Yes, I had already seen that other post, but it didn’t help. My problem (I think) is that I don’t really understand what the usage pattern is supposed to be (and I can’t find any fully-fleshed out examples of training and then using a model with BatchNorm). Let me be clear about my questions (and I apologize if these seem silly or obvious; I’m still learning MXNet).
Question 1: How do I set a parameter such as “use_global_stats” differently when training vs inferring? In my (limited) understanding, the model is defined then trained then used for inference. The model - including the “use_global_stats” param - is defined in the first stage. How can I change the “use_global_stats” param AFTER the model has been defined and trained? Do I have to create a new model and then transfer the params from the trained model into the new variant? It would really, really help to see a COMPLETE example of using BatchNorm – from definition to training to saving to reloading to inferring. If that example exists, I certainly haven’t been able to find it.

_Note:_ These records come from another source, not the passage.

| Compound | Space group | Case | Functional | Remark | Result |
|---|---|---|---|---|---|
| L10 NiFe | - | - | DFT (PBEsol) | without LO-TO splitting | top optical phonon 300 cm⁻¹ |
| CuSe2NbO7 | Cmcm | - | PBE+D3(BJ) | doubtful: the gap is so narrow that the bands may be inverted | hole mass (harmonic mean over directions) 2.275 m_e |
| Ge4Si3C3 | R3m | - | DFT (r2SCAN) | - | density of states within about 0.2 eV of the Fermi level 0.233 states/eV per atom |
| TiNbCu₄ | F4̄3m, #216 | +3% equibiaxial strain in (001), other strain components zero | DFT (LDA) | - | theoretical band gap 0.00 eV |
| Cr₃SnO₈ | C2/m, #12 | - | MACE-MPA-0 (machine-learned potential) | without LO-TO splitting | top optical phonon 616 cm⁻¹ |
| InAlPSb | R3m, #160 | (0001) in-plane biaxial strain of +1% | SevenNet-l3i5 (machine-learned potential) | - | volume 28.9 Å³ per atom |
| ZrP₂S₆ | Fdd2, #43 | - | DFT (PBEsol) | - | mean electron mass 1.74 electron masses |
| alpha-NaFeO2 | R-3m | - | DFT (PBEsol) | not the ground state | mean Fermi velocity 1.053 10⁵ m/s; spin polarisation near the Fermi level 7.03 %; energy relative to the P41212 structure -27.72 meV/atom |
| PbMg₄SeTe₄ | R3m, #160 | - | DFT (r2SCAN) | - | density 4.322 g/cm³; mean distance to the nearest neighbour 2.760 Å; lattice constant a 4.510 Å; lattice constant c 58.49 Å; mean distance from the Mg site to its 4 nearest neighbours 2.753 Å |
| Ba₂NiB₆O₁₂ | R3̄, #148 | - | rev-vdW-DF2 | doubtful | hole mass (harmonic mean over directions) 6.293 m_e |
| L12 ScIr3 | Pm-3m | - | DFT (PBEsol) | - | lowest optical phonon at the zone centre (negative if imaginary) 130.6 cm⁻¹ |
| Ge₅Si₃ | P3m1, #156 | -0.5% uniaxial strain parallel to [112̄0] | GFN1-xTB (tight binding) | - | energy relative to the unstrained cell 0.196 meV/atom; uniaxial stress, positive in tension -0.531 GPa |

Question 2: In my example, I did nothing at all special. I defined the model (without specifying “use_global_stats”). I trained the model. I then did scoring with the trained model using the same data as was used for training, just to try and verify/debug the results. I did not change anything between defining, training and scoring with the model. My question is: What is the expected behavior of the score function (in terms of BatchNorm) in this situation? What mean and variance was being used? Should the mean and variance learned by the training process have survived and been utilized automatically in this case? If not, how do I capture that data and pass it on to the model during inference and/or scoring?
Again, I think all of these questions would be answered easily by seeing a fully worked example that goes through all the stages of defining, training, saving, loading and then using a model with BatchNorm.